Kinematic Viscosity of Air (ν)
Reference table, calculator, and chart for kinematic viscosity of air over a range of temperatures
Kinematic Viscosity of Air Calculator
Enter a temperature in Celsius or Kelvin to estimate kinematic viscosity of air:
Kinematic Viscosity of Air Table
| Temperature (°C) | ν (m²/s) |
|---|---|
| -20 | 1.10e-5 |
| -10 | 1.18e-5 |
| 0 | 1.27e-5 |
| 10 | 1.36e-5 |
| 15 | 1.41e-5 |
| 20 | 1.46e-5 |
| 25 | 1.48e-5 |
| 30 | 1.53e-5 |
| 40 | 1.62e-5 |
| 50 | 1.72e-5 |
| 60 | 1.81e-5 |
| 70 | 1.90e-5 |
| 80 | 1.99e-5 |
| 90 | 2.08e-5 |
| 100 | 2.16e-5 |
Kinematic Viscosity of Air Graph
About Kinematic Viscosity of Air (ν)
Kinematic viscosity (ν) is the ratio of a fluid's dynamic viscosity (μ) to its density (ρ):
ν = μ / ρ
It describes how easily a fluid flows under the influence of gravity and is a fundamental property in
fluid mechanics, thermodynamics, heat transfer, HVAC, and aerospace engineering.
Standard Reference Value
At 15°C (288.15 K) and 1 atm pressure, the kinematic viscosity of dry air is approximately 1.41×10⁻⁵ m²/s. This value serves as a standard reference for engineering calculations, CFD simulations, and thermodynamic modeling.

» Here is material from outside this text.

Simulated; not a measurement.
{"formula": "Rb2CuRhBr6", "space_group": "P-3m1", "property": "band gap", "method": {"name": "HSE06, without phonons or spin–orbit coupling, but for the values that name the coupling", "program": "dft", "known_error": "In our tests on 13 compounds of Ru, Rh or Os without moments, to which it gave under 2.3 eV, HSE06's gap was always wider than the measured one, by 0.35 eV on average."}, "notes": ["The remaining notes are on the crystal's structure and ground state.", "r²SCAN binds monovalent Cu in halides too weakly against divalent Cu and the metal, by 0.3 to 0.5 eV for each Cu atom in our tests against measurement. So it makes the real CuCl, CuBr and CuI unstable, and halides with less Cu too stable."], "values": {"band_gap_eV": 1.59, "gap_type": "indirect, but nearly direct", "valence_top_at": "M", "conduction_bottom_at": "L", "least_direct_gap_eV": 1.6, "least_direct_gap_at": "L", "band_gap_with_spin_orbit_eV": 1.58}, "structure": {"cell": {"a": 7.255, "c": 6.175}, "sites": [["Rb", "2d", "1/3", "2/3", 0.2602], ["Cu", "1a", 0, 0, 0], ["Rh", "1b", 0, 0, 0.5], ["Br", "6i", 0.1634, 0.8366, 0.7349]], "relaxed_in": "r²SCAN+rVV10", "starting_structure": "a calculated one, made by putting other elements into a structure from the Materials Project or the Crystallography Open Database and relaxing it with the learned potential PET-OMat"}, "ground_state": {"method": "r²SCAN+rVV10", "program": "dft", "energy_above_hull_meV_per_atom": 19, "band_gap_eV": 0.48, "magnetic_order": "none"}, "notes_on_the_results": {"notes": ["The gap with spin–orbit coupling is HSE06's, less the 0.01 eV that the coupling takes from the gap in r²SCAN on this structure."]}, "run_times": {"this_property": ["HSE06 single point with band energies (10 atoms, 80 k-points, bands at 5 k-points): 31 s on 16 vCPUs (Intel Xeon).", "r²SCAN single point, 2 runs (10 atoms): 5 s (48 k-points) and 12 s (150 k-points) on 4 vCPUs.", "r²SCAN single point with band energies (10 atoms, 5×5×5 k-mesh, bands at 75 k-points): 4 s on 16 vCPUs (AMD EPYC).", "r²SCAN single point with band energies, 2 runs (10 atoms, 5×5×5 k-mesh): 11 s (bands at 11 k-points) and 14 s (bands at 32 k-points) on 4 vCPUs (Intel Xeon).", "r²SCAN+SOC single point with band energies (10 atoms, 80 k-points, with a search for the band edges over many further k-points): 11 s on 16 vCPUs (Intel Xeon).", "Together these used 15 vCPU-minutes.", "Of these, the runs added for a study of the band edges with spin–orbit coupling (methods run: r²SCAN, r²SCAN+SOC) used 6.8 vCPU-minutes.", "A calculation may also rest on runs that weren't added for it."]}}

Factors Affecting Kinematic Viscosity
Kinematic viscosity depends on both dynamic viscosity and air density. It generally increases with temperature and plays a critical role in:
- Fluid Mechanics: Modeling laminar and turbulent airflow in ducts, fans, turbines, and compressors.
- Thermodynamics & Heat Transfer: Calculating convective heat transfer, energy losses, and thermal efficiency.
- HVAC Design: Designing ventilation, heating, and cooling systems for optimal performance.
- Aerospace & Aerodynamics: Predicting boundary layer behavior, drag, and aircraft performance.
- Environmental Engineering: Simulating airflow, pollutant dispersion, and ventilation efficiency.
How Engineers Use Kinematic Viscosity
Engineers and scientists combine kinematic viscosity with other atmospheric properties—such as air density, dynamic viscosity, and temperature—to accurately model air behavior in CFD simulations, flow systems, ventilation networks, and thermal system designs.
Using reliable kinematic viscosity data ensures precision in flow modeling, energy efficiency calculations, HVAC optimization, aerodynamic simulations, and thermal management, making it an indispensable reference for engineering and scientific applications.